The article compared selected (not necessarily equivalent) articles; it
compared print vs. non-print (not OA vs non-OA) and it did it some time ago.
Most journals have since become hybrid print/online, and the relevant
comparison today is conventional (print/online) access *only* versus
conventional access *plus* access to a self-archived supplement. That is the
comparison we are making in our studies (which Dr. Banks was challenging),
and our virtually exception-free results show a citation advantage of 50%-
250% for the supplemented access.

It does not even make logical sense to imagine that there would be *fewer*
citations for the supplemented articles -- except if there was a systematic
bias toward self-archiving the inferior articles! In reality, there is a bias
in the opposite direction (a greater tendency to self-archive the better
articles, which partly inflates the OA advantage, but does not constitute all
of it). See the studies of Kurtz et al., in the bibliography I cited.

> "The difference between the mean citation levels for print and online was
> 3.09 ±0.93 in favor of print (95% CI), meaning that an online article
> could expect to receive 2.16 to 4.02 fewer citations in the literature
> than if it had been printed."

◆ ◆ ◆ ◆ ◆

List, in order, every phrase that appears in parentheses in the passage on citations above.

◆ ◆ ◆ ◆ ◆

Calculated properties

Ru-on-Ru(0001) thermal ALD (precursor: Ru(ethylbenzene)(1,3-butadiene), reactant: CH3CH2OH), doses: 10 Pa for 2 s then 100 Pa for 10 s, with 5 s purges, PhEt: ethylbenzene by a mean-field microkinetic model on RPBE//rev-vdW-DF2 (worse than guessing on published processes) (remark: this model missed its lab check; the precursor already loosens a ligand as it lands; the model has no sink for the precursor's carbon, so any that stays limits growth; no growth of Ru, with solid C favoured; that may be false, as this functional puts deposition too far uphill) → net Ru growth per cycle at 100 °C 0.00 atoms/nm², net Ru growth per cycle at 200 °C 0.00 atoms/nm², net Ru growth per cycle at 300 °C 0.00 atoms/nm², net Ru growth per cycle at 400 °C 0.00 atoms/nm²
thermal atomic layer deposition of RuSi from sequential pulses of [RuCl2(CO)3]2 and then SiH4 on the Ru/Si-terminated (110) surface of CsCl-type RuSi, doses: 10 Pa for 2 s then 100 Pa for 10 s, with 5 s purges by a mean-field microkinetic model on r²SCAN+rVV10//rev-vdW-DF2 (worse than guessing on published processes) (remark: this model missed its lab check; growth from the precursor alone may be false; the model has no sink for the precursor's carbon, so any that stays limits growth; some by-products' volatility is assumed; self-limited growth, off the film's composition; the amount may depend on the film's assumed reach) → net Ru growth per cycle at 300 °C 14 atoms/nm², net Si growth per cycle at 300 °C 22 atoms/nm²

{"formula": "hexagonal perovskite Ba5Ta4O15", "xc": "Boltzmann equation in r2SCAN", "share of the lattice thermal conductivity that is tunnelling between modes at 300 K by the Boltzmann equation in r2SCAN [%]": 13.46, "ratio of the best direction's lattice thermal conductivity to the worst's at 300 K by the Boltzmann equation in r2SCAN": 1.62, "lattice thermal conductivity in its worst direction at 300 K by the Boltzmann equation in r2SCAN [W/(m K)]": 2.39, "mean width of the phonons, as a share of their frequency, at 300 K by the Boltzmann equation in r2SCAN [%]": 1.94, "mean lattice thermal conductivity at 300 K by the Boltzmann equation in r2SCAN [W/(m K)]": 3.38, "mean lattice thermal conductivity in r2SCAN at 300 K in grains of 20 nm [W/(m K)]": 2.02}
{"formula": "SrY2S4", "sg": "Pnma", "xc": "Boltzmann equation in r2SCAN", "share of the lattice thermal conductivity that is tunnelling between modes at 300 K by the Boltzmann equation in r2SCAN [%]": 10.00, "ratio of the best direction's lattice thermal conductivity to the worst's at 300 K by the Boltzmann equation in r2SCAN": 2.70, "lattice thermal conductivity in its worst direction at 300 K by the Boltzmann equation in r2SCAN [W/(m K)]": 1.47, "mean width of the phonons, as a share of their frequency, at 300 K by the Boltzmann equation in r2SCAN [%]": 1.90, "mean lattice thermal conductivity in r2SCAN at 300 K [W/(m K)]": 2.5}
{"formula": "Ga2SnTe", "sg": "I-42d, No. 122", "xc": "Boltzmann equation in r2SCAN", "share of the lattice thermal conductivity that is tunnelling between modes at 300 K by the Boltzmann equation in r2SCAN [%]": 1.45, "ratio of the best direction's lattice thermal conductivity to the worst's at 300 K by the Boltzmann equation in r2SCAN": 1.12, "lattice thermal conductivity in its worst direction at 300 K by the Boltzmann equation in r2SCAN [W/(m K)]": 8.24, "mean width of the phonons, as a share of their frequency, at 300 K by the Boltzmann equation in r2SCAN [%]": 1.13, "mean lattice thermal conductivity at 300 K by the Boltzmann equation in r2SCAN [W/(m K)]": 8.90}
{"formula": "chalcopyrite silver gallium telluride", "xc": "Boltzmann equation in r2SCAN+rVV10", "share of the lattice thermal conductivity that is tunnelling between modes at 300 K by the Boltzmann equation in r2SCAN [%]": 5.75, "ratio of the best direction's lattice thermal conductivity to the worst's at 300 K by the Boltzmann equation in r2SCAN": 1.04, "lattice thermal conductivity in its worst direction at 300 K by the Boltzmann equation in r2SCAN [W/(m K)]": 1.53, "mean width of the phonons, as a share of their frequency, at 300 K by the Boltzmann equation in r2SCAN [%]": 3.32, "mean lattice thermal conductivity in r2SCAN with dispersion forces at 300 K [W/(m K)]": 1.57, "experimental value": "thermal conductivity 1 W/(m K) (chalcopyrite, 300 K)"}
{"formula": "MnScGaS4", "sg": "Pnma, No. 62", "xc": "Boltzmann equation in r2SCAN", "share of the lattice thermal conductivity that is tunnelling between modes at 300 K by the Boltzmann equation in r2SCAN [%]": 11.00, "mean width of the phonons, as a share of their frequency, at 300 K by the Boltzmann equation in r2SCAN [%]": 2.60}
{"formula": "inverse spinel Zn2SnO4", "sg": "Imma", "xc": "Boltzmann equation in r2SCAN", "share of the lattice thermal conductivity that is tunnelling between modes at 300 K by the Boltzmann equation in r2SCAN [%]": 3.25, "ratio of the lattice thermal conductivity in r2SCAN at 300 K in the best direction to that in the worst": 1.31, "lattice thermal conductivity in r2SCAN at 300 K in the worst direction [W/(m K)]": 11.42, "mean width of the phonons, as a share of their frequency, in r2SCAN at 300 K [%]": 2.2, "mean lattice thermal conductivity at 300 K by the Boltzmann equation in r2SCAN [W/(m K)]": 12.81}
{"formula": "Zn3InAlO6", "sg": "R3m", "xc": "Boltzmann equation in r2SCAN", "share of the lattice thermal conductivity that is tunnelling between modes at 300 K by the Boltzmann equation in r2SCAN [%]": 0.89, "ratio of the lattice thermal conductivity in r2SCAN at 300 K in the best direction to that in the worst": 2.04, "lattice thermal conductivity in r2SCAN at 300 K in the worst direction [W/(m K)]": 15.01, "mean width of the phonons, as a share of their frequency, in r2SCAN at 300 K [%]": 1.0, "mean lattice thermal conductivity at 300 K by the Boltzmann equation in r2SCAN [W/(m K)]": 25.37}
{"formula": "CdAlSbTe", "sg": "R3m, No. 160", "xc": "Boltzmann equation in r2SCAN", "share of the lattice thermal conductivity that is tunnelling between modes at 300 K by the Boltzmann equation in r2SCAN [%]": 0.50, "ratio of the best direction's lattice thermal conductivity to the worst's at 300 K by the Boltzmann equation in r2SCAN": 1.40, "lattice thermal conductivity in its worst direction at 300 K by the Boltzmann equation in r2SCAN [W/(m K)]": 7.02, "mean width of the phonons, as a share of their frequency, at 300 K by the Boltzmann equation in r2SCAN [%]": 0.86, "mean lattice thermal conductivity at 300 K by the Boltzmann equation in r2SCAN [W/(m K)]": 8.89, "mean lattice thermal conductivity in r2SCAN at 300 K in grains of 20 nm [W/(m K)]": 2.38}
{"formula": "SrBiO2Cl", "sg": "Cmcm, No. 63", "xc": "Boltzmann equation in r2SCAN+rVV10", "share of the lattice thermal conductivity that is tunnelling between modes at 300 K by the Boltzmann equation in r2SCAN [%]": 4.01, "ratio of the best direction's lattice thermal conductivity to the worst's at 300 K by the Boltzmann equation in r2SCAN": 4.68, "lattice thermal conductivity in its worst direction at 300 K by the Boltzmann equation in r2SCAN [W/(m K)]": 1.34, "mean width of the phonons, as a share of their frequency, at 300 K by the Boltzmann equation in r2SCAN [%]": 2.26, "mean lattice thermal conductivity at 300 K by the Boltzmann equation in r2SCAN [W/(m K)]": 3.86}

◆ ◆ ◆ ◆ ◆

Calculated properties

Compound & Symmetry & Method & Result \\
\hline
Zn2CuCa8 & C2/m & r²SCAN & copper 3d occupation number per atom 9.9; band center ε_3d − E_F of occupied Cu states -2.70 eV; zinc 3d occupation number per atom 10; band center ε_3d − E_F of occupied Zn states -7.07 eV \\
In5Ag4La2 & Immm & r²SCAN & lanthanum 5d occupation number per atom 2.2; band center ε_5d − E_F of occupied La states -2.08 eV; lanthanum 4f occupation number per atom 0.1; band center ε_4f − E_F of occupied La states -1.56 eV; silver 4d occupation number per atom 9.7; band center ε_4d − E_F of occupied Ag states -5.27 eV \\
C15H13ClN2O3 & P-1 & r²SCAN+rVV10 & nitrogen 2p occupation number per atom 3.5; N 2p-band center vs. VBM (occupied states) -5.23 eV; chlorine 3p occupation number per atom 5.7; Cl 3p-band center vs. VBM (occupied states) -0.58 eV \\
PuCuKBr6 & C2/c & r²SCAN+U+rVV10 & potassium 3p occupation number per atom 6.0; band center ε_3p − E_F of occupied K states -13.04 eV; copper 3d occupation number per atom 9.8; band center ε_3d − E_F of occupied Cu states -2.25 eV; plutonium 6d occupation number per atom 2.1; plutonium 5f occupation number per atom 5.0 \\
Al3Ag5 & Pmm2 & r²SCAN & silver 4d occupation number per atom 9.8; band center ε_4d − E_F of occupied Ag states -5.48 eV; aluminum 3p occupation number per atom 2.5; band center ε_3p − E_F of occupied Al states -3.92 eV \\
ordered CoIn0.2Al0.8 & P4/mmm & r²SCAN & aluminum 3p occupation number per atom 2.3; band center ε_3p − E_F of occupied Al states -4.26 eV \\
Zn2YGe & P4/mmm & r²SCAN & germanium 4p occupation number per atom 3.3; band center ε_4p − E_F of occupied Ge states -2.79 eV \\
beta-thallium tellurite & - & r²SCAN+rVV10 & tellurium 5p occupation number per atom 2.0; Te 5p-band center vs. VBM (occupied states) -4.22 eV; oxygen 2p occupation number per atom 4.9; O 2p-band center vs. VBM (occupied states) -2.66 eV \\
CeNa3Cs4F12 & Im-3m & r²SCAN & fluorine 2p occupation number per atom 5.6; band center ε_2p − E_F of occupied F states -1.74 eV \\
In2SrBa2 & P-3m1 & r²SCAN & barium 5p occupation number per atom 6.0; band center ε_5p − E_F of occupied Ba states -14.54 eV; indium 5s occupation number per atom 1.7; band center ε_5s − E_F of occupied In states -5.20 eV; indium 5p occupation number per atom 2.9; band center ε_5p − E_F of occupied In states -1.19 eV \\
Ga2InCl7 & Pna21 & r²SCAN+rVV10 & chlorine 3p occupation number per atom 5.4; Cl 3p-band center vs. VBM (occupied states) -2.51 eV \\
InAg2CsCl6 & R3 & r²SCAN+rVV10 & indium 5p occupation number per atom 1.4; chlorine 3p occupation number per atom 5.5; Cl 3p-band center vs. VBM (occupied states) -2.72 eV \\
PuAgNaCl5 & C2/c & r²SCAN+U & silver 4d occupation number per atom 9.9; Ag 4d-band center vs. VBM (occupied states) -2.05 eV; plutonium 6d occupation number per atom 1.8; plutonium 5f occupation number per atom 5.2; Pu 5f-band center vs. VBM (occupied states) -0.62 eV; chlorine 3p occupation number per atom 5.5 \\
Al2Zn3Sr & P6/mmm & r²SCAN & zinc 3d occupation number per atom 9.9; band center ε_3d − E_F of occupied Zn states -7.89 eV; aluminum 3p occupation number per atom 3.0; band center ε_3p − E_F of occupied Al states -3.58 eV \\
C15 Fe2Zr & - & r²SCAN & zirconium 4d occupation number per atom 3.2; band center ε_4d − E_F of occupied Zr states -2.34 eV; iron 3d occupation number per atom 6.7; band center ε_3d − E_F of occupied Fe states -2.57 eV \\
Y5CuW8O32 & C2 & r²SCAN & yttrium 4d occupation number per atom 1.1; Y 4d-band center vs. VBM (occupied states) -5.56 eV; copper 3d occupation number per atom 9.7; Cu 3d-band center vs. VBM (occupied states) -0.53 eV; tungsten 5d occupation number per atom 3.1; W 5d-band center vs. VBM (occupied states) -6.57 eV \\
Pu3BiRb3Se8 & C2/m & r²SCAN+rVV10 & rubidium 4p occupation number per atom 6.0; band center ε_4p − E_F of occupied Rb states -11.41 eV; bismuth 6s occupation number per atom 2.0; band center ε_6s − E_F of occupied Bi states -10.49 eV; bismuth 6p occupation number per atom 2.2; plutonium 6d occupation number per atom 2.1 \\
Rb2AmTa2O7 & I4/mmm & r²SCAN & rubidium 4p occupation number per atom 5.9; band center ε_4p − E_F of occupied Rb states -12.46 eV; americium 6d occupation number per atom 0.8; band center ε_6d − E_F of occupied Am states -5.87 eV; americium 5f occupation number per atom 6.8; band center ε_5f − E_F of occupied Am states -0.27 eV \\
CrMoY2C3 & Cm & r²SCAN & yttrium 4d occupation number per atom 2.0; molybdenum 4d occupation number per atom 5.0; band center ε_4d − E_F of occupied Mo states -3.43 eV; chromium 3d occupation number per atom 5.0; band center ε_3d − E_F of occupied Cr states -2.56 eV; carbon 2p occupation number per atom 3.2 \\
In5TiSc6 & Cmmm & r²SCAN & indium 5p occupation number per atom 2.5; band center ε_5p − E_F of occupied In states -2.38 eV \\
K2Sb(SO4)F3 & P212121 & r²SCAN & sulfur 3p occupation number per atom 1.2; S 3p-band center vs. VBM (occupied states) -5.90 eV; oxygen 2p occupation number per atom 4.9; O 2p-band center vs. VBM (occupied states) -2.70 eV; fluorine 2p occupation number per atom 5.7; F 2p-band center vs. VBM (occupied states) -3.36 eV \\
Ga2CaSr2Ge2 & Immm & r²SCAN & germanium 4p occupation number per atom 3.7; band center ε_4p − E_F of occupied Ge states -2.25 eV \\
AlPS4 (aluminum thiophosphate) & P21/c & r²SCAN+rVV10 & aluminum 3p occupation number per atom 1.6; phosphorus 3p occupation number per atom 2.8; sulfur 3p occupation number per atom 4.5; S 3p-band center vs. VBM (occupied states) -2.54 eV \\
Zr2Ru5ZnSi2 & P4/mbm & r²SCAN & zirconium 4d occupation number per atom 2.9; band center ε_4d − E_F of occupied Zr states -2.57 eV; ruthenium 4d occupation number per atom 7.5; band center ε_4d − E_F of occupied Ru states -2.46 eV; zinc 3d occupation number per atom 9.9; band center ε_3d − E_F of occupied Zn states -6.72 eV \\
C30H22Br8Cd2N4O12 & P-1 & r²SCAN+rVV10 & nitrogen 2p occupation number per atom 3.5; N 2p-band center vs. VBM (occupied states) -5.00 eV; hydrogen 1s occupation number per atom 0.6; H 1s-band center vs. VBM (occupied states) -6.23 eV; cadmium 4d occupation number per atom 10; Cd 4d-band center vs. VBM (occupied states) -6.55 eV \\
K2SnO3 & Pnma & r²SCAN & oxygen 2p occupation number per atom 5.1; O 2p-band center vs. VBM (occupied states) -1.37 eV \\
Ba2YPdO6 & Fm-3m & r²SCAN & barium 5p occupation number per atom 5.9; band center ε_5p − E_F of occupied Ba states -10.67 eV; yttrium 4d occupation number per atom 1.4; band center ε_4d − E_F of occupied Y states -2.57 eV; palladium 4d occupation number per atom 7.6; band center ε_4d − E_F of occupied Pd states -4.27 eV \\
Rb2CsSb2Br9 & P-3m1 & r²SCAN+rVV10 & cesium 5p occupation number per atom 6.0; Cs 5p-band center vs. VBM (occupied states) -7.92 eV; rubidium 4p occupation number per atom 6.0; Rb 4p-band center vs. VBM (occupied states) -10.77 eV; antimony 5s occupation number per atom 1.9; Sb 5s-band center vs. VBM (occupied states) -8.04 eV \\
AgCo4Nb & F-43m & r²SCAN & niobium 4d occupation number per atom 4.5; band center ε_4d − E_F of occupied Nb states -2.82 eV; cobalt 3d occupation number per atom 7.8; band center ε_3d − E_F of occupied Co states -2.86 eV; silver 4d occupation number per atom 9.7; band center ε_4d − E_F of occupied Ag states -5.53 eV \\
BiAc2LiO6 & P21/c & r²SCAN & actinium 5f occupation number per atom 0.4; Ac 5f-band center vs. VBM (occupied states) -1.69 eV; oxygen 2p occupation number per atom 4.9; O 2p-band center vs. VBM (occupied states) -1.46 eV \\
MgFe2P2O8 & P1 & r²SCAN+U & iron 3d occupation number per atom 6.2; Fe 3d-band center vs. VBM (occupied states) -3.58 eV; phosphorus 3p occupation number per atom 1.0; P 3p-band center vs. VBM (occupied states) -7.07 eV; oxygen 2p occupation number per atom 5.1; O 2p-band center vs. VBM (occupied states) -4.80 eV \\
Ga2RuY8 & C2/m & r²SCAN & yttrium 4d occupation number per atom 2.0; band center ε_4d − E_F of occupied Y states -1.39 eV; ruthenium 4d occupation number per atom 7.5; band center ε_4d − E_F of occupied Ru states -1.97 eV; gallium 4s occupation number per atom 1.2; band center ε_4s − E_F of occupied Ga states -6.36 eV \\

◆ ◆ ◆ ◆ ◆

_EXERCISE ANSWER_
- not necessarily equivalent
- not OA vs non-OA
- print/online
- which Dr. Banks was challenging
- a greater tendency to self-archive the better articles, which partly inflates the OA advantage, but does not constitute all of it
- 95% CI